— Document section —
+++

Revenue is generally lowest in the first quarter, improves in the second
quarter as construction activity increases, and reaches a peak toward the end
of the third quarter. The fourth quarter generally remains strong through
October and November but drops off in December due to colder weather.
    In 2008 there are a number of external factors which could influence our
financial performance.
    The Fund expects building construction markets price pressure, fueled by
the Canadian dollar being near par with the US. Near par exchange rates have
attracted increased competition from US-based manufacturers to the extent that
shipping costs are not prohibitive. While the Fund's strategically located
operations and long-term customer base will continue to provide a competitive
logistical advantage, a protracted general economic downturn in the US may
entice US manufacturers to seek volume gains in the Canadian marketplace.
Furthermore, a sluggish US economy may also impact Canada's building
construction outlook although fundamentals remain positive in almost all
segments of the Canadian construction sector.

+++

— Brief —
According to the text on the Fund's 2008 outlook, in which quarter is revenue generally lowest?

— Excerpted records —

+++

Relaxed structures: R-3 CaPtF6(01-12) on R-3m Sr3V2O8(01-12)

3 cells of CaPtF6(01-12) on 2 of Sr3V2O8(01-12), with [01-1-1] along [2-1-10]; the film is strained by −2.1% and −3.4% in the plane and +1.3% along its normal. The learned potential PET-MAD placed the film on the substrate, for up to three pairs of terminations. DFT then relaxed up to 6 Å on each side of the interface, with the rest of the substrate held and the rest of the film rigid, and the same atoms of each slab alone.

The interface (15 Ca, 90 F, 80 O, 15 Pt, 30 Sr and 20 V atoms), relaxed in r2SCAN+rVV10:
250
Lattice="5.5787 0 0 0 14.8892 0 0 0 56" pbc="T T F"
O 2.357 3.592 7.449
O 2.357 11.036 7.449
Sr 0.085 2.872 8.097
Sr 0.085 10.316 8.097
O 2.166 6.242 8.219
O 2.166 13.687 8.219
V 2.667 4.714 8.674
V 2.667 12.159 8.674
O 4.34 4.606 9.225
O 4.34 12.051 9.225
O 4.301 1.289 9.491
O 4.301 8.733 9.491
O 1.394 1.445 9.61
O 1.394 8.89 9.61
Sr 0.251 6.611 9.803
Sr 0.251 14.056 9.803
O 1.555 4.329 9.967
O 1.555 11.774 9.967
V 2.867 1.159 10.424
V 2.867 8.603 10.424
O 2.736 7.092 11.201
O 2.736 14.536 11.201
Sr 0.032 2.866 11.448
Sr 0.032 10.311 11.448
O 2.986 2.357 11.647
O 2.986 9.801 11.647
O 5.513 5.377 11.989
O 5.513 12.822 11.989
Sr 2.804 4.875 12.232
Sr 2.804 12.32 12.232
O 0.037 0.682 12.462
O 0.037 8.126 12.462
V 0 6.603 13.188
V 0 14.047 13.188
O 1.395 3.368 13.846
O 4.183 3.368 13.846
O 1.395 10.813 13.846
O 4.183 10.813 13.846
Sr 2.789 1.174 14.007
Sr 2.789 8.618 14.007
O 1.395 6.424 14.167
O 4.183 6.424 14.167
O 1.395 13.869 14.167
O 4.183 13.869 14.167
V 0 3.189 14.826
V 0 10.634 14.826
O 0 1.658 15.561
O 0 9.102 15.561
Sr 2.789 4.953 15.766
Sr 2.789 12.397 15.766
O 0 4.414 16.026
O 0 11.859 16.026
O 2.789 0.024 16.344
O 2.789 7.469 16.344
Sr 0 6.93 16.604
Sr 0 14.374 16.604
O 2.789 2.78 16.809
O 2.789 10.225 16.809
V 2.789 1.248 17.544
V 2.789 8.693 17.544
O 1.394 5.458 18.202
O 4.185 5.458 18.202
O 1.394 12.903 18.202
O 4.185 12.903 18.202
Sr 0 3.264 18.363
Sr 0 10.709 18.363
O 1.394 1.07 18.523
O 4.185 1.07 18.523
O 1.394 8.514 18.523
O 4.185 8.514 18.523
V 2.789 5.28 19.182
V 2.789 12.724 19.182
O 2.789 3.748 19.917
O 2.789 11.193 19.917
Sr 0 7.043 20.122
Sr 0 14.488 20.122
O 2.789 6.504 20.381
O 2.789 13.949 20.381
O 0 2.114 20.7
O 0 9.559 20.7
Sr 2.789 1.576 20.959
Sr 2.789 9.02 20.959
O 0 4.87 21.165
O 0 12.315 21.165
V 0 3.339 21.899
V 0 10.783 21.899
O 1.395 0.104 22.558
O 4.183 0.104 22.558
O 1.395 7.549 22.558
O 4.183 7.549 22.558
Sr 2.789 5.354 22.718
Sr 2.789 12.799 22.718
O 1.395 3.16 22.879
O 4.183 3.16 22.879
O 1.395 10.605 22.879
O 4.183 10.605 22.879
V 0 7.37 23.537
V 0 14.815 23.537
O 5.546 5.821 24.2
O 0.029 13.271 24.209
Sr 2.787 1.649 24.502
Sr 2.785 9.11 24.471
O 0.071 1.117 24.782
O 5.538 8.582 24.756
O 2.642 4.117 25.084
O 2.825 11.681 25.072
Sr 5.575 3.678 25.247
O 2.707 6.833 25.274
Sr 0.011 11.115 25.266
O 3.029 14.407 25.653
V 2.747 5.414 26.206
V 2.811 12.854 26.327
O 4.038 2.213 26.856
O 1.537 9.584 26.874
O 4.272 5.234 26.971
Sr 5.559 7.433 27.003
O 4.343 9.725 27.048
O 1.291 12.751 27.125
Sr 5.312 14.851 27.075
O 1.34 5.275 27.174
O 4.17 12.582 27.31
O 1.245 2.067 27.405
V 2.906 9.256 27.887
V 2.84 2.059 28.087
O 3.04 7.623 28.105
Sr 5.47 3.821 28.539
Sr 0.256 11.099 28.594
O 3.205 0.598 28.9
O 3.082 3.357 29.137
O 2.652 10.154 29.341
F 5.514 8.697 29.541
F 5.306 13.925 29.924
F 4.795 6.32 30.513
F 5.296 1.877 30.642
F 1.022 4.461 30.56
F 2.032 12.457 30.601
F 1.873 7.137 30.68
F 5.021 11.398 30.942
Ca 3.478 0.438 31.135
Pt 0.177 7.844 31.277
Ca 2.982 5.361 31.48
Ca 2.961 10.491 31.506
Pt 0.405 13.021 31.501
F 2.356 2.315 31.552
Pt 0.627 3.084 31.89
F 4.057 8.545 31.892
F 1.088 9.376 32.014
F 1.386 14.602 31.964
F 4.493 3.905 32.21
F 4.319 13.553 32.318
F 1.581 4.329 32.988
F 0.5 6.986 32.997
F 1.058 12.052 33.058
F 0.326 1.839 33.317
F 3.378 0.946 33.596
F 3.43 6.009 33.647
F 3.514 10.96 33.635
F 2.915 8.525 34.629
F 5.529 9.469 34.67
F 2.926 13.455 34.67
F 5.516 14.404 34.662
F 3.03 3.446 34.793
F 5.539 4.518 34.766
Ca 1 7.564 35.25
Pt 3.805 0.16 35.314
Pt 3.811 5.119 35.349
Pt 3.816 10.088 35.336
Ca 1.014 12.579 35.343
Ca 1.029 2.636 35.357
F 2.126 0.827 35.996
F 4.68 1.732 36.019
F 2.126 5.79 35.996
F 4.68 6.695 36.019
F 2.126 10.753 35.996
F 4.68 11.658 36.019
F 4.179 4.301 37.047
F 4.179 9.264 37.047
F 4.179 14.227 37.047
F 1.302 3.454 37.426
F 1.302 8.417 37.426
F 1.302 13.38 37.426
F 0.801 1.063 38.45
F 3.353 1.963 38.481
F 0.801 6.026 38.45
F 3.353 6.926 38.481
F 0.801 10.989 38.45
F 3.353 11.889 38.481
Ca 4.456 0.153 39.151
Pt 1.668 2.637 39.153
Ca 4.456 5.116 39.151
Pt 1.668 7.6 39.153
Ca 4.456 10.079 39.151
Pt 1.668 12.563 39.153
F 5.559 3.308 39.829
F 5.559 8.271 39.829
F 5.559 13.235 39.829
F 2.534 4.213 39.852
F 2.534 9.176 39.852
F 2.534 14.139 39.852
F 2.033 1.819 40.88
F 2.033 6.782 40.88
F 2.033 11.745 40.88
F 4.734 0.972 41.258
F 4.734 5.935 41.258
F 4.734 10.898 41.258
F 4.234 3.545 42.283
F 1.207 4.444 42.314
F 4.234 8.508 42.283
F 1.207 9.408 42.314
F 4.234 13.471 42.283
F 1.207 14.371 42.314
Pt 5.101 0.155 42.985
Ca 2.31 2.635 42.984
Pt 5.101 5.118 42.985
Ca 2.31 7.598 42.984
Pt 5.101 10.081 42.985
Ca 2.31 12.561 42.984
F 3.393 0.781 43.653
F 0.407 1.729 43.679
F 3.393 5.744 43.653
F 0.407 6.692 43.679
F 3.393 10.707 43.653
F 0.407 11.655 43.679
F 5.447 4.245 44.683
F 5.447 9.208 44.683
F 5.447 14.171 44.683
F 2.571 3.286 45.167
F 2.571 8.249 45.167
F 2.571 13.212 45.167
F 2.167 0.839 46.245
F 4.766 1.821 46.178
F 2.167 5.802 46.245
F 4.766 6.784 46.178
F 2.167 10.765 46.245
F 4.766 11.747 46.178
Ca 0.238 4.863 46.762
Ca 0.238 9.826 46.762
Ca 0.238 14.789 46.762
Pt 3.061 2.429 46.88
Pt 3.061 7.392 46.88
Pt 3.061 12.355 46.88
F 3.945 4.014 47.545
F 3.945 8.977 47.545
F 3.945 13.94 47.545
F 1.355 3.055 47.586
F 1.355 8.018 47.586
F 1.355 12.981 47.586
F 3.541 1.569 48.512
F 3.541 6.532 48.512
F 3.541 11.495 48.512

The strained slab of R-3 CaPtF6(01-12) alone (15 Ca, 90 F and 15 Pt atoms), relaxed in r2SCAN+rVV10:
120
Lattice="5.5787 0 0 0 14.8892 0 0 0 32" pbc="T T F"
F 4.775 9.081 6.791
F 5.285 14.103 6.844
F 5.059 2.093 6.972
F 1.161 4.539 6.993
F 1.73 7.566 7.209
F 1.923 12.113 7.245
F 4.667 6.487 7.397
F 2.183 2.212 7.777
F 4.827 11.583 7.773
Pt 0.06 7.993 8.126
Ca 3.75 0.65 8.208
Pt 0.538 3.155 8.207
Ca 3.065 10.339 8.195
Pt 0.484 12.995 8.232
Ca 2.753 5.71 8.297
F 4.455 4.074 8.619
F 1.744 14.42 8.615
F 1.044 9.514 8.811
F 3.982 8.384 9.059
F 4.607 13.754 9.249
F 1.589 4.139 9.498
F 0.047 1.834 9.564
F 0.899 6.929 9.571
F 1.145 11.978 9.765
F 3.522 10.92 10.324
F 3.268 1.043 10.4
F 3.461 6.022 10.388
F 5.54 4.505 11.442
F 2.906 8.513 11.406
F 5.528 9.443 11.391
F 2.943 13.462 11.41
F 3 3.477 11.49
F 0.005 14.506 11.478
Ca 1.007 2.568 11.867
Ca 1.008 7.561 11.987
Ca 1.015 12.57 12.014
Pt 3.809 0.173 12.06
Pt 3.821 5.12 12.071
Pt 3.821 10.087 12.05
F 2.134 0.831 12.708
F 4.688 1.736 12.732
F 2.134 5.794 12.708
F 4.688 6.699 12.732
F 2.134 10.757 12.708
F 4.688 11.662 12.732
F 4.187 4.305 13.759
F 4.187 9.268 13.759
F 4.187 14.231 13.759
F 1.31 3.458 14.138
F 1.31 8.421 14.138
F 1.31 13.384 14.138
F 0.809 1.067 15.162
F 3.361 1.967 15.194
F 0.809 6.03 15.162
F 3.361 6.93 15.194
F 0.809 10.993 15.162
F 3.361 11.893 15.194
Ca 4.464 0.157 15.864
Pt 1.676 2.641 15.865
Ca 4.464 5.12 15.864
Pt 1.676 7.604 15.865
Ca 4.464 10.083 15.864
Pt 1.676 12.567 15.865
F 5.567 3.313 16.541
F 5.567 8.276 16.541
F 5.567 13.239 16.541
F 2.542 4.217 16.564
F 2.542 9.18 16.564
F 2.542 14.143 16.564
F 2.041 1.823 17.592
F 2.041 6.786 17.592
F 2.041 11.749 17.592
F 4.742 0.976 17.97
F 4.742 5.939 17.97
F 4.742 10.902 17.97
F 4.242 3.549 18.995
F 1.215 4.449 19.026
F 4.242 8.512 18.995
F 1.215 9.412 19.026
F 4.242 13.475 18.995
F 1.215 14.375 19.026
Pt 5.109 0.159 19.697
Ca 2.318 2.639 19.696
Pt 5.109 5.122 19.697
Ca 2.318 7.602 19.696
Pt 5.109 10.085 19.697
Ca 2.318 12.565 19.696
F 3.401 0.785 20.365
F 0.415 1.733 20.391
F 3.401 5.748 20.365
F 0.415 6.696 20.391
F 3.401 10.711 20.365
F 0.415 11.659 20.391
F 5.455 4.249 21.395
F 5.455 9.212 21.395
F 5.455 14.175 21.395
F 2.579 3.29 21.879
F 2.579 8.253 21.879
F 2.579 13.217 21.879
F 4.773 1.825 22.89
F 4.773 6.788 22.89
F 4.773 11.751 22.89
F 2.175 0.843 22.957
F 2.175 5.806 22.957
F 2.175 10.769 22.957
Ca 0.246 4.867 23.474
Ca 0.246 9.83 23.474
Ca 0.246 14.793 23.474
Pt 3.069 2.433 23.592
Pt 3.069 7.396 23.592
Pt 3.069 12.359 23.592
F 1.363 3.059 24.298
F 3.953 4.018 24.257
F 1.363 8.022 24.298
F 3.953 8.981 24.257
F 1.363 12.985 24.298
F 3.953 13.944 24.257
F 3.549 1.573 25.224
F 3.549 6.536 25.224
F 3.549 11.499 25.224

+++

— Completed exercise —
The first quarter.